“Once a tree is damaged, it’s the beginning of the end. But once a redwood is damaged, it’s just the beginning,” Robert Van Pelt says. He explains: the secret to a coast redwood’s longevity is its rot-resistant heartwood, the tree’s dense inner layer. Van Pelt, a forest ecology researcher and affiliate assistant professor at the University of Washington, specializes in big trees, and lately, he’s been focused on a secluded one-acre parcel located in Big River Watershed, the Fritz Wonder Plot.
UC Berkeley professor Emanuel Fritz established the Wonder Plot in 1923, sixty-five years after an intense, decade-long period of logging. He chose the site after observing the grove’s unbelievably fast recovery. (Hence the name, Fritz Wonder Plot.) Later he called it, “the best and oldest second-growth [forest] of the entire redwood region.”
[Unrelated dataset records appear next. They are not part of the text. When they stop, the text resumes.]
Relaxed structures: MgCd7SSe7

Biaxial strain was applied to MgCd7SSe7 in the (0001) plane. Positive strain is tensile. Indices refer to the conventional cell of the ordered crystal (P3m1). The atoms and the rest of the lattice relaxed, so that the only stress is the imposed one.

MgCd7SSe7 (P3m1), relaxed in LDA (VASP):
{"group": "P3m1", "cell": {"a": 4.227, "c": 27.581}, "sites": [["Cd", "1a", 0, 0, 0.3689], ["Cd", "1a", 0, 0, 0.6233], ["Cd", "1a", 0, 0, 0.8774], ["Cd", "1c", "2/3", "1/3", 0.0048], ["Cd", "1c", "2/3", "1/3", 0.2523], ["Cd", "1c", "2/3", "1/3", 0.4962], ["Cd", "1c", "2/3", "1/3", 0.7503], ["Mg", "1a", 0, 0, 0.127], ["S", "1c", "2/3", "1/3", 0.3431], ["Se", "1a", 0, 0, 0.2195], ["Se", "1a", 0, 0, 0.4638], ["Se", "1a", 0, 0, 0.7179], ["Se", "1a", 0, 0, 0.9721], ["Se", "1c", "2/3", "1/3", 0.0994], ["Se", "1c", "2/3", "1/3", 0.5909], ["Se", "1c", "2/3", "1/3", 0.845]]}

MgCd7SSe7 (P3m1), relaxed in mBEEF (VASP):
{"group": "P3m1", "cell": {"a": 4.321, "c": 28.195}, "sites": [["Cd", "1a", 0, 0, 0.3693], ["Cd", "1a", 0, 0, 0.6237], ["Cd", "1a", 0, 0, 0.8774], ["Cd", "1c", "2/3", "1/3", 0.0047], ["Cd", "1c", "2/3", "1/3", 0.2509], ["Cd", "1c", "2/3", "1/3", 0.4968], ["Cd", "1c", "2/3", "1/3", 0.7506], ["Mg", "1a", 0, 0, 0.1266], ["S", "1c", "2/3", "1/3", 0.3421], ["Se", "1a", 0, 0, 0.2181], ["Se", "1a", 0, 0, 0.4643], ["Se", "1a", 0, 0, 0.7184], ["Se", "1a", 0, 0, 0.9723], ["Se", "1c", "2/3", "1/3", 0.0997], ["Se", "1c", "2/3", "1/3", 0.5915], ["Se", "1c", "2/3", "1/3", 0.8453]]}

MgCd7SSe7 (P3m1), relaxed in r2SCAN+SOC (our DFT code):
{"group": "P3m1", "cell": {"a": 4.302, "c": 28.033}, "sites": [["Cd", "1a", 0, 0, 0.3687], ["Cd", "1a", 0, 0, 0.6232], ["Cd", "1a", 0, 0, 0.8776], ["Cd", "1c", "2/3", "1/3", 0.005], ["Cd", "1c", "2/3", "1/3", 0.2518], ["Cd", "1c", "2/3", "1/3", 0.496], ["Cd", "1c", "2/3", "1/3", 0.7504], ["Mg", "1a", 0, 0, 0.127], ["S", "1c", "2/3", "1/3", 0.3427], ["Se", "1a", 0, 0, 0.2191], ["Se", "1a", 0, 0, 0.4638], ["Se", "1a", 0, 0, 0.718], ["Se", "1a", 0, 0, 0.9724], ["Se", "1c", "2/3", "1/3", 0.0999], ["Se", "1c", "2/3", "1/3", 0.5909], ["Se", "1c", "2/3", "1/3", 0.8452]]}

MgCd7SSe7 (P3m1), -0.5% biaxial strain in the (0001) plane, relaxed in HSE06 (our DFT code):
{"group": "P3m1", "cell": {"a": 4.289, "c": 28.191}, "sites": [["Cd", "1a", 0, 0, 0.369], ["Cd", "1a", 0, 0, 0.6235], ["Cd", "1a", 0, 0, 0.8778], ["Cd", "1c", "2/3", "1/3", 0.0052], ["Cd", "1c", "2/3", "1/3", 0.2519], ["Cd", "1c", "2/3", "1/3", 0.4963], ["Cd", "1c", "2/3", "1/3", 0.7507], ["Mg", "1a", 0, 0, 0.1272], ["S", "1c", "2/3", "1/3", 0.3423], ["Se", "1a", 0, 0, 0.2188], ["Se", "1a", 0, 0, 0.4636], ["Se", "1a", 0, 0, 0.7179], ["Se", "1a", 0, 0, 0.9722], ["Se", "1c", "2/3", "1/3", 0.0995], ["Se", "1c", "2/3", "1/3", 0.5907], ["Se", "1c", "2/3", "1/3", 0.8451]]}

MgCd7SSe7 (P3m1), -0.5% biaxial strain in the (0001) plane, relaxed in PBEsol (our DFT code):
{"group": "P3m1", "cell": {"a": 4.248, "c": 27.945}, "sites": [["Cd", "1a", 0, 0, 0.3692], ["Cd", "1a", 0, 0, 0.6235], ["Cd", "1a", 0, 0, 0.8776], ["Cd", "1c", "2/3", "1/3", 0.0048], ["Cd", "1c", "2/3", "1/3", 0.2526], ["Cd", "1c", "2/3", "1/3", 0.4964], ["Cd", "1c", "2/3", "1/3", 0.7505], ["Mg", "1a", 0, 0, 0.1272], ["S", "1c", "2/3", "1/3", 0.3429], ["Se", "1a", 0, 0, 0.2194], ["Se", "1a", 0, 0, 0.4637], ["Se", "1a", 0, 0, 0.7177], ["Se", "1a", 0, 0, 0.9718], ["Se", "1c", "2/3", "1/3", 0.099], ["Se", "1c", "2/3", "1/3", 0.5907], ["Se", "1c", "2/3", "1/3", 0.8447]]}

MgCd7SSe7 (P3m1), -0.5% biaxial strain in the (0001) plane, relaxed in r2SCAN (our DFT code):
{"group": "P3m1", "cell": {"a": 4.281, "c": 28.163}, "sites": [["Cd", "1a", 0, 0, 0.369], ["Cd", "1a", 0, 0, 0.6235], ["Cd", "1a", 0, 0, 0.8779], ["Cd", "1c", "2/3", "1/3", 0.0053], ["Cd", "1c", "2/3", "1/3", 0.252], ["Cd", "1c", "2/3", "1/3", 0.4963], ["Cd", "1c", "2/3", "1/3", 0.7507], ["Mg", "1a", 0, 0, 0.1272], ["S", "1c", "2/3", "1/3", 0.3424], ["Se", "1a", 0, 0, 0.2188], ["Se", "1a", 0, 0, 0.4635], ["Se", "1a", 0, 0, 0.7178], ["Se", "1a", 0, 0, 0.9722], ["Se", "1c", "2/3", "1/3", 0.0996], ["Se", "1c", "2/3", "1/3", 0.5906], ["Se", "1c", "2/3", "1/3", 0.845]]}

MgCd7SSe7 (P3m1), -0.5% biaxial strain in the (0001) plane, relaxed in r2SCAN+SOC (our DFT code):
{"group": "P3m1", "cell": {"a": 4.28, "c": 28.16}, "sites": [["Cd", "1a", 0, 0, 0.369], ["Cd", "1a", 0, 0, 0.6235], ["Cd", "1a", 0, 0, 0.8779], ["Cd", "1c", "2/3", "1/3", 0.0053], ["Cd", "1c", "2/3", "1/3", 0.252], ["Cd", "1c", "2/3", "1/3", 0.4963], ["Cd", "1c", "2/3", "1/3", 0.7507], ["Mg", "1a", 0, 0, 0.1272], ["S", "1c", "2/3", "1/3", 0.3424], ["Se", "1a", 0, 0, 0.2188], ["Se", "1a", 0, 0, 0.4635], ["Se", "1a", 0, 0, 0.7178], ["Se", "1a", 0, 0, 0.9721], ["Se", "1c", "2/3", "1/3", 0.0996], ["Se", "1c", "2/3", "1/3", 0.5906], ["Se", "1c", "2/3", "1/3", 0.845]]}

MgCd7SSe7 (P3m1), -1% biaxial strain in the (0001) plane, relaxed in HSE06 (our DFT code):
{"group": "P3m1", "cell": {"a": 4.267, "c": 28.311}, "sites": [["Cd", "1a", 0, 0, 0.3693], ["Cd", "1a", 0, 0, 0.6238], ["Cd", "1a", 0, 0, 0.8781], ["Cd", "1c", "2/3", "1/3", 0.0054], ["Cd", "1c", "2/3", "1/3", 0.2521], ["Cd", "1c", "2/3", "1/3", 0.4966], ["Cd", "1c", "2/3", "1/3", 0.7509], ["Mg", "1a", 0, 0, 0.1274], ["S", "1c", "2/3", "1/3", 0.3421], ["Se", "1a", 0, 0, 0.2186], ["Se", "1a", 0, 0, 0.4634], ["Se", "1a", 0, 0, 0.7176], ["Se", "1a", 0, 0, 0.972], ["Se", "1c", "2/3", "1/3", 0.0993], ["Se", "1c", "2/3", "1/3", 0.5905], ["Se", "1c", "2/3", "1/3", 0.8448]]}

MgCd7SSe7 (P3m1), -1% biaxial strain in the (0001) plane, relaxed in PBEsol (our DFT code):
{"group": "P3m1", "cell": {"a": 4.227, "c": 28.073}, "sites": [["Cd", "1a", 0, 0, 0.3695], ["Cd", "1a", 0, 0, 0.6238], ["Cd", "1a", 0, 0, 0.8778], ["Cd", "1c", "2/3", "1/3", 0.0051], ["Cd", "1c", "2/3", "1/3", 0.2528], ["Cd", "1c", "2/3", "1/3", 0.4967], ["Cd", "1c", "2/3", "1/3", 0.7508], ["Mg", "1a", 0, 0, 0.1275], ["S", "1c", "2/3", "1/3", 0.3426], ["Se", "1a", 0, 0, 0.2192], ["Se", "1a", 0, 0, 0.4634], ["Se", "1a", 0, 0, 0.7174], ["Se", "1a", 0, 0, 0.9715], ["Se", "1c", "2/3", "1/3", 0.0987], ["Se", "1c", "2/3", "1/3", 0.5904], ["Se", "1c", "2/3", "1/3", 0.8445]]}

MgCd7SSe7 (P3m1), -1% biaxial strain in the (0001) plane, relaxed in r2SCAN (our DFT code):
{"group": "P3m1", "cell": {"a": 4.26, "c": 28.29}, "sites": [["Cd", "1a", 0, 0, 0.3693], ["Cd", "1a", 0, 0, 0.6238], ["Cd", "1a", 0, 0, 0.8781], ["Cd", "1c", "2/3", "1/3", 0.0055], ["Cd", "1c", "2/3", "1/3", 0.2522], ["Cd", "1c", "2/3", "1/3", 0.4966], ["Cd", "1c", "2/3", "1/3", 0.751], ["Mg", "1a", 0, 0, 0.1274], ["S", "1c", "2/3", "1/3", 0.3421], ["Se", "1a", 0, 0, 0.2185], ["Se", "1a", 0, 0, 0.4632], ["Se", "1a", 0, 0, 0.7176], ["Se", "1a", 0, 0, 0.9719], ["Se", "1c", "2/3", "1/3", 0.0993], ["Se", "1c", "2/3", "1/3", 0.5904], ["Se", "1c", "2/3", "1/3", 0.8447]]}

MgCd7SSe7 (P3m1), -1% biaxial strain in the (0001) plane, relaxed in r2SCAN+SOC (our DFT code):
{"group": "P3m1", "cell": {"a": 4.259, "c": 28.287}, "sites": [["Cd", "1a", 0, 0, 0.3693], ["Cd", "1a", 0, 0, 0.6238], ["Cd", "1a", 0, 0, 0.8781], ["Cd", "1c", "2/3", "1/3", 0.0055], ["Cd", "1c", "2/3", "1/3", 0.2523], ["Cd", "1c", "2/3", "1/3", 0.4966], ["Cd", "1c", "2/3", "1/3", 0.751], ["Mg", "1a", 0, 0, 0.1274], ["S", "1c", "2/3", "1/3", 0.3421], ["Se", "1a", 0, 0, 0.2185], ["Se", "1a", 0, 0, 0.4632], ["Se", "1a", 0, 0, 0.7175], ["Se", "1a", 0, 0, 0.9719], ["Se", "1c", "2/3", "1/3", 0.0993], ["Se", "1c", "2/3", "1/3", 0.5904], ["Se", "1c", "2/3", "1/3", 0.8447]]}

MgCd7SSe7 (P3m1), -1.5% biaxial strain in the (0001) plane, relaxed in HSE06 (our DFT code):
{"group": "P3m1", "cell": {"a": 4.245, "c": 28.435}, "sites": [["Cd", "1a", 0, 0, 0.3695], ["Cd", "1a", 0, 0, 0.624], ["Cd", "1a", 0, 0, 0.8783], ["Cd", "1c", "2/3", "1/3", 0.0057], ["Cd", "1c", "2/3", "1/3", 0.2523], ["Cd", "1c", "2/3", "1/3", 0.4969], ["Cd", "1c", "2/3", "1/3", 0.7512], ["Mg", "1a", 0, 0, 0.1276], ["S", "1c", "2/3", "1/3", 0.3418], ["Se", "1a", 0, 0, 0.2183], ["Se", "1a", 0, 0, 0.4631], ["Se", "1a", 0, 0, 0.7174], ["Se", "1a", 0, 0, 0.9717], ["Se", "1c", "2/3", "1/3", 0.099], ["Se", "1c", "2/3", "1/3", 0.5902], ["Se", "1c", "2/3", "1/3", 0.8446]]}

MgCd7SSe7 (P3m1), -1.5% biaxial strain in the (0001) plane, relaxed in PBEsol (our DFT code):
{"group": "P3m1", "cell": {"a": 4.205, "c": 28.204}, "sites": [["Cd", "1a", 0, 0, 0.3698], ["Cd", "1a", 0, 0, 0.6241], ["Cd", "1a", 0, 0, 0.8781], ["Cd", "1c", "2/3", "1/3", 0.0053], ["Cd", "1c", "2/3", "1/3", 0.2531], ["Cd", "1c", "2/3", "1/3", 0.497], ["Cd", "1c", "2/3", "1/3", 0.7511], ["Mg", "1a", 0, 0, 0.1277], ["S", "1c", "2/3", "1/3", 0.3424], ["Se", "1a", 0, 0, 0.2189], ["Se", "1a", 0, 0, 0.4632], ["Se", "1a", 0, 0, 0.7172], ["Se", "1a", 0, 0, 0.9712], ["Se", "1c", "2/3", "1/3", 0.0984], ["Se", "1c", "2/3", "1/3", 0.5902], ["Se", "1c", "2/3", "1/3", 0.8442]]}

MgCd7SSe7 (P3m1), -1.5% biaxial strain in the (0001) plane, relaxed in r2SCAN (our DFT code):
{"group": "P3m1", "cell": {"a": 4.238, "c": 28.416}, "sites": [["Cd", "1a", 0, 0, 0.3695], ["Cd", "1a", 0, 0, 0.6241], ["Cd", "1a", 0, 0, 0.8784], ["Cd", "1c", "2/3", "1/3", 0.0058], ["Cd", "1c", "2/3", "1/3", 0.2525], ["Cd", "1c", "2/3", "1/3", 0.4969], ["Cd", "1c", "2/3", "1/3", 0.7513], ["Mg", "1a", 0, 0, 0.1276], ["S", "1c", "2/3", "1/3", 0.3419], ["Se", "1a", 0, 0, 0.2182], ["Se", "1a", 0, 0, 0.463], ["Se", "1a", 0, 0, 0.7173], ["Se", "1a", 0, 0, 0.9716], ["Se", "1c", "2/3", "1/3", 0.0991], ["Se", "1c", "2/3", "1/3", 0.5901], ["Se", "1c", "2/3", "1/3", 0.8445]]}

MgCd7SSe7 (P3m1), -1.5% biaxial strain in the (0001) plane, relaxed in LDA (VASP):
{"group": "P3m1", "cell": {"a": 4.164, "c": 27.971}, "sites": [["Cd", "1a", 0, 0, 0.3698], ["Cd", "1a", 0, 0, 0.6241], ["Cd", "1a", 0, 0, 0.8782], ["Cd", "1c", "2/3", "1/3", 0.0055], ["Cd", "1c", "2/3", "1/3", 0.2531], ["Cd", "1c", "2/3", "1/3", 0.4971], ["Cd", "1c", "2/3", "1/3", 0.7512], ["Mg", "1a", 0, 0, 0.1277], ["S", "1c", "2/3", "1/3", 0.3423], ["Se", "1a", 0, 0, 0.2187], ["Se", "1a", 0, 0, 0.4631], ["Se", "1a", 0, 0, 0.7171], ["Se", "1a", 0, 0, 0.9712], ["Se", "1c", "2/3", "1/3", 0.0985], ["Se", "1c", "2/3", "1/3", 0.59], ["Se", "1c", "2/3", "1/3", 0.8442]]}

MgCd7SSe7 (P3m1), -1.5% biaxial strain in the (0001) plane, relaxed in mBEEF (VASP):
{"group": "P3m1", "cell": {"a": 4.257, "c": 28.518}, "sites": [["Cd", "1a", 0, 0, 0.3699], ["Cd", "1a", 0, 0, 0.624], ["Cd", "1a", 0, 0, 0.8782], ["Cd", "1c", "2/3", "1/3", 0.0064], ["Cd", "1c", "2/3", "1/3", 0.2515], ["Cd", "1c", "2/3", "1/3", 0.4971], ["Cd", "1c", "2/3", "1/3", 0.7509], ["Mg", "1a", 0, 0, 0.1275], ["S", "1c", "2/3", "1/3", 0.3414], ["Se", "1a", 0, 0, 0.2176], ["Se", "1a", 0, 0, 0.4634], ["Se", "1a", 0, 0, 0.7173], ["Se", "1a", 0, 0, 0.972], ["Se", "1c", "2/3", "1/3", 0.0998], ["Se", "1c", "2/3", "1/3", 0.5904], ["Se", "1c", "2/3", "1/3", 0.8444]]}

MgCd7SSe7 (P3m1), -1.5% biaxial strain in the (0001) plane, relaxed in r2SCAN+SOC (our DFT code):
{"group": "P3m1", "cell": {"a": 4.237, "c": 28.413}, "sites": [["Cd", "1a", 0, 0, 0.3695], ["Cd", "1a", 0, 0, 0.6241], ["Cd", "1a", 0, 0, 0.8784], ["Cd", "1c", "2/3", "1/3", 0.0058], ["Cd", "1c", "2/3", "1/3", 0.2525], ["Cd", "1c", "2/3", "1/3", 0.4969], ["Cd", "1c", "2/3", "1/3", 0.7513], ["Mg", "1a", 0, 0, 0.1276], ["S", "1c", "2/3", "1/3", 0.3419], ["Se", "1a", 0, 0, 0.2182], ["Se", "1a", 0, 0, 0.463], ["Se", "1a", 0, 0, 0.7173], ["Se", "1a", 0, 0, 0.9716], ["Se", "1c", "2/3", "1/3", 0.099], ["Se", "1c", "2/3", "1/3", 0.5901], ["Se", "1c", "2/3", "1/3", 0.8445]]}

MgCd7SSe7 (P3m1), -1.5% biaxial strain in the (0001) plane, other dimensions held, relaxed in HSE06 (our DFT code):
{"group": "P3m1", "cell": {"a": 4.245, "c": 28.071}, "sites": [["Cd", "1a", 0, 0, 0.3691], ["Cd", "1a", 0, 0, 0.6237], ["Cd", "1a", 0, 0, 0.8781], ["Cd", "1c", "2/3", "1/3", 0.0055], ["Cd", "1c", "2/3", "1/3", 0.252], ["Cd", "1c", "2/3", "1/3", 0.4965], ["Cd", "1c", "2/3", "1/3", 0.7509], ["Mg", "1a", 0, 0, 0.1273], ["S", "1c", "2/3", "1/3", 0.3421], ["Se", "1a", 0, 0, 0.2185], ["Se", "1a", 0, 0, 0.4633], ["Se", "1a", 0, 0, 0.7177], ["Se", "1a", 0, 0, 0.9721], ["Se", "1c", "2/3", "1/3", 0.0995], ["Se", "1c", "2/3", "1/3", 0.5905], ["Se", "1c", "2/3", "1/3", 0.8449]]}

MgCd7SSe7 (P3m1), -1.5% biaxial strain in the (0001) plane, other dimensions held, relaxed in PBEsol (our DFT code):
{"group": "P3m1", "cell": {"a": 4.205, "c": 27.816}, "sites": [["Cd", "1a", 0, 0, 0.3692], ["Cd", "1a", 0, 0, 0.6237], ["Cd", "1a", 0, 0, 0.8779], ["Cd", "1c", "2/3", "1/3", 0.0052], ["Cd", "1c", "2/3", "1/3", 0.2527], ["Cd", "1c", "2/3", "1/3", 0.4966], ["Cd", "1c", "2/3", "1/3", 0.7508], ["Mg", "1a", 0, 0, 0.1273], ["S", "1c", "2/3", "1/3", 0.3427], ["Se", "1a", 0, 0, 0.2191], ["Se", "1a", 0, 0, 0.4633], ["Se", "1a", 0, 0, 0.7175], ["Se", "1a", 0, 0, 0.9717], ["Se", "1c", "2/3", "1/3", 0.099], ["Se", "1c", "2/3", "1/3", 0.5904], ["Se", "1c", "2/3", "1/3", 0.8446]]}

MgCd7SSe7 (P3m1), -1.5% biaxial strain in the (0001) plane, other dimensions held, relaxed in r2SCAN (our DFT code):
{"group": "P3m1", "cell": {"a": 4.238, "c": 28.038}, "sites": [["Cd", "1a", 0, 0, 0.369], ["Cd", "1a", 0, 0, 0.6237], ["Cd", "1a", 0, 0, 0.8782], ["Cd", "1c", "2/3", "1/3", 0.0057], ["Cd", "1c", "2/3", "1/3", 0.2521], ["Cd", "1c", "2/3", "1/3", 0.4965], ["Cd", "1c", "2/3", "1/3", 0.7509], ["Mg", "1a", 0, 0, 0.1273], ["S", "1c", "2/3", "1/3", 0.3422], ["Se", "1a", 0, 0, 0.2184], ["Se", "1a", 0, 0, 0.4632], ["Se", "1a", 0, 0, 0.7176], ["Se", "1a", 0, 0, 0.9721], ["Se", "1c", "2/3", "1/3", 0.0996], ["Se", "1c", "2/3", "1/3", 0.5904], ["Se", "1c", "2/3", "1/3", 0.8449]]}

MgCd7SSe7 (P3m1), -1.5% biaxial strain in the (0001) plane, other dimensions held, relaxed in r2SCAN+SOC (our DFT code):
{"group": "P3m1", "cell": {"a": 4.237, "c": 28.033}, "sites": [["Cd", "1a", 0, 0, 0.369], ["Cd", "1a", 0, 0, 0.6237], ["Cd", "1a", 0, 0, 0.8782], ["Cd", "1c", "2/3", "1/3", 0.0056], ["Cd", "1c", "2/3", "1/3", 0.2521], ["Cd", "1c", "2/3", "1/3", 0.4965], ["Cd", "1c", "2/3", "1/3", 0.7509], ["Mg", "1a", 0, 0, 0.1273], ["S", "1c", "2/3", "1/3", 0.3422], ["Se", "1a", 0, 0, 0.2185], ["Se", "1a", 0, 0, 0.4632], ["Se", "1a", 0, 0, 0.7176], ["Se", "1a", 0, 0, 0.9721], ["Se", "1c", "2/3", "1/3", 0.0996], ["Se", "1c", "2/3", "1/3", 0.5904], ["Se", "1c", "2/3", "1/3", 0.8448]]}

Fritz returned to the Wonder Plot every ten years between 1923 and 1983. He recorded tree mortality; measured diameter at breast height (which is four and a half feet off the ground); estimated trees’ height and volume; and monitored soil deposition and vegetation on the forest floor. After his death (at 102 years old), researchers from Humboldt State University conducted measurements in 1995 and 2005. Now the Fritz Wonder Plot is one of the most extensive records of coast redwood forest growth after clear-cutting.
In 2002, Mendocino Land Trust (MLT), with help from Save the Redwoods League, acquired 7,334 acres of redwood forest in Big River Watershed, including the Fritz Wonder Plot. Soon after the acquisition, MLT successfully transferred the property to California Department of Parks and Recreation, under an agreement to permanently protect the property.
Now, in this new decade, it’s Van Pelt’s turn to measure the Wonder Plot. Today, the forest looks like a primeval landscape, but people left their mark: Ferns carpet the forest floor and also perch on massive redwood stumps.
According to Van Pelt, trees in the Fritz Wonder Plot are the tallest second-growth redwoods in existence. Some loom over 250 feet. The plot sits on a floodplain, which is flat and contains nutrient-rich soil — ideal conditions for rapid growth.
This year, Van Pelt and the League’s Forest Fellows are taking new measurements, like trees’ crown volume, in addition to the regular suite of measurements used throughout the last century. Knowing crown volume, for example, helps researchers predict other aspects of the tree, like overall mass, which are hard to measure directly.
The team also employs LIDAR, a method that generates detailed aerial images. To capture these images, a helicopter hovers overhead and beams lasers at the ground. The lasers bounce off the landscape, collecting information about the topography and trees’ positions. The resulting LIDAR images are dotted with bright orange blobs — representing the tallest trees — concentrated within and around the plot.
In 1923, Emanuel Fritz counted 272 trees within the plot. Seventy-two years later, in 1995, only 113 trees remained. It’s a good sign: the forest is thinning out, transforming into a grove with fewer but bigger and taller trees, which is a characteristic of old-growth redwood forests. Hopefully, we will see this trend continue for decades to come.